When friends and family are reminded of my upcoming Senior Year, they give one of two responses. The first, “That’s crazy!” is an explanation of disbelief. Time has flown, they say, as if my college career elapsed in a second––and neither of us were paying attention. They’re saying: you’re suddenly so old. Meanwhile, the second response, “That’s exciting!” is delivered with an envious smile. The intoxicating romance of college life flashes before them. Everyone would love to go back, it seems. They’re saying: you’re still so young.
So, which am I: old or young?
In general, these remarks are as harmless as they are cliché. But they’re also hiding something. Because here’s what “crazy” and “exciting” don’t admit: Senior is just a fancy word for Ending.
I don’t know exactly how to describe this, but there’s something deep within me, something intensely fragile, that is terrified of endings. They never come when I’m ready. They’re never clean, never quick, and never remedied. Moreover, I struggle to enjoy anything good when it’s for the last time.

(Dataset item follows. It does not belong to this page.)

Approximate values from a learned model for real and hypothetical materials (not calculations).

KAlCr4S8 (F-43m); ML-r²SCAN; mean electron mass 0.80 electron masses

It feels like the glamor of Senior Year somehow disrespects the finality of everything––and the harshness of what’s to come. There’s nothing “crazy” nor “exciting” about that fact that, in nine months, I will be ejected into a world struggling to breathe. I will be asked to fix this world, and then not paid enough, and then asked why I’m struggling.
Maybe I’m being cynical. Maybe post-college life won’t be so bad. Even if it is mandatory.

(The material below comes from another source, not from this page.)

# Learned estimates of DFT results for known or invented materials

Ti₂FeCo₉ [#123] was studied in ML-r2SCAN, where its resistivity–mean free path product along the best axis equals 11 ×10⁻¹⁶ Ω m². Within ML-r2SCAN, Ca₃Ta₃ZnCo₁₉Ru₃ [#38] is found to have a resistivity–mean free path product along the best axis of 17 ×10⁻¹⁶ Ω m². Mg₄Al₂CrGa₂ [#31] was studied in ML-r2SCAN, where its resistivity–mean free path product along the best axis equals 16 ×10⁻¹⁶ Ω m². TiPtAu₆ [#12] was studied in ML-r2SCAN, where its resistivity–mean free path product along the best axis equals 15 ×10⁻¹⁶ Ω m². Zr5MoRu4 [P4/mmm] was studied in ML-r2SCAN, where its resistivity–mean free path product along the best axis equals 11 ×10⁻¹⁶ Ω m². ordered BaNi₃Sb₀.₅As₀.₅ [#166] was studied in ML-r2SCAN, where its resistivity–mean free path product along the best axis equals 17 ×10⁻¹⁶ Ω m². Within ML-r2SCAN, ordered Sc₇Al₀.₅Ga₁.₅Fe₂₁Mo₂ [#123] is found to have a resistivity–mean free path product along the best axis of 19 ×10⁻¹⁶ Ω m². Within ML-r2SCAN, Li₂Cu₃Sr₂ [#55] is found to have a resistivity–mean free path product along the best axis of 16 ×10⁻¹⁶ Ω m². Within ML-r2SCAN, La₂MgZn₆ [#4] is found to have a resistivity–mean free path product along the best axis of 16 ×10⁻¹⁶ Ω m². CaIrSi₂ [#87] was studied in ML-r2SCAN, where its resistivity–mean free path product along the best axis equals 17 ×10⁻¹⁶ Ω m². Ca₂Mg₂O [#25] was studied in ML-r2SCAN, where its resistivity–mean free path product along the best axis equals 13 ×10⁻¹⁶ Ω m². Within ML-r2SCAN, Zr₆TiGa₂ [#189] is found to have a resistivity–mean free path product along the best axis of 14 ×10⁻¹⁶ Ω m². Within ML-r2SCAN, Hf₅PtRu₄ [#123] is found to have a resistivity–mean free path product along the best axis of 15 ×10⁻¹⁶ Ω m². NiRh₆Al [#10] was studied in ML-r2SCAN, where its resistivity–mean free path product along the best axis equals 8 ×10⁻¹⁶ Ω m². ZnIn₃Te₄ [#71] was studied in ML-r2SCAN+rVV10, where its resistivity–mean free path product along the best axis equals 19 ×10⁻¹⁶ Ω m². BiVTe₂ [#2] was studied in ML-r2SCAN, where its resistivity–mean free path product along the best axis equals 22 ×10⁻¹⁶ Ω m². Co₅GaB₂ [#71] was studied in ML-r2SCAN, where its resistivity–mean free path product along the best axis equals 12 ×10⁻¹⁶ Ω m². Within ML-r2SCAN, Pt2AgSn [Cmcm] is found to have a resistivity–mean free path product along the best axis of 9 ×10⁻¹⁶ Ω m². Within ML-r2SCAN, La₂Cu₃Al₅ [#82] is found to have a resistivity–mean free path product along the best axis of 18 ×10⁻¹⁶ Ω m². ScZr₃Pt₂ [#194] was studied in ML-r2SCAN, where its resistivity–mean free path product along the best axis equals 15 ×10⁻¹⁶ Ω m². Pr₂Ga₈CoAg₄Au₃ [#12] was studied in ML-r2SCAN, where its resistivity–mean free path product along the best axis equals 16 ×10⁻¹⁶ Ω m². Within ML-r2SCAN, La2Mg3Sn4 [C2/m] is found to have a resistivity–mean free path product along the best axis of 24 ×10⁻¹⁶ Ω m². MgGa₅ [#12] was studied in ML-r2SCAN, where its resistivity–mean free path product along the best axis equals 6.8 ×10⁻¹⁶ Ω m². Within ML-r2SCAN, DyGaAlGe [#160] is found to have a resistivity–mean free path product along the best axis of 17 ×10⁻¹⁶ Ω m². Within ML-r2SCAN, La3Zr3TaN8 [R-3m] is found to have a resistivity–mean free path product along the best axis of 21 ×10⁻¹⁶ Ω m². Within ML-r2SCAN, Li8NbCd16Si7 [P4/mmm] is found to have a resistivity–mean free path product along the best axis of 25 ×10⁻¹⁶ Ω m². Within ML-r2SCAN+rVV10, Sc₃TeS [#11] is found to have a resistivity–mean free path product along the best axis of 21 ×10⁻¹⁶ Ω m². Within ML-r2SCAN, Sc₅In₆ [#71] is found to have a resistivity–mean free path product along the best axis of 19 ×10⁻¹⁶ Ω m². Within ML-r2SCAN, RhSnP [Pnma] is found to have a resistivity–mean free path product along the best axis of 15 ×10⁻¹⁶ Ω m². Y₅Ni₄Zn [#123] was studied in ML-r2SCAN, where its resistivity–mean free path product along the best axis equals 10 ×10⁻¹⁶ Ω m². Within ML-r2SCAN, BaSr2Pd3 [P-4c2] is found to have a resistivity–mean free path product along the best axis of 43 ×10⁻¹⁶ Ω m². Ge4AsTe3 [I4/mmm] was studied in ML-r2SCAN+rVV10, where its resistivity–mean free path product along the best axis equals 15 ×10⁻¹⁶ Ω m².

The thing is, though, I’m not a cynical person. I want to embrace the beauty of my Senior Year. I want to wrap myself in the nine months ahead, finding moments of close-to-the-chest joy that don’t last…but maybe, don’t need to.
When I think about endings in the real world, the best one is certainly a sunset. If day must become night, then sunset is certainly a beautiful way.
Of course, it’s nearly impossible (and admittedly lame) to write about sunsets. “What can we say about the clichéd beauty of sunsets?” novelist John Green asks. After years of amazing us, sunsets have worn through writers’ words of admiration, rendering them mawkish or saccharine. Sunsets are daily occurrences, universal and ordinary. And yet, they’re startling. When we see the natural world at its most spectacular…there’s not much to say.
“All I can say about sunsets,” Green offers, “is that sometimes when the world is between day and night, I’m stopped cold by its splendor, and I feel my absurd smallness, and you’d think that would be sad, but it isn’t. It only makes me grateful.”
So, what can I say about clichéd “craziness” and “excitement” of Senior Year? Not much, I guess. Green is right; when it comes to certain endings, triteness can’t be avoided. All we can do is watch and not stop watching, letting the colors wash over us.
In the nine-month ending ahead, I hope to be occasionally stopped cold by its splendor.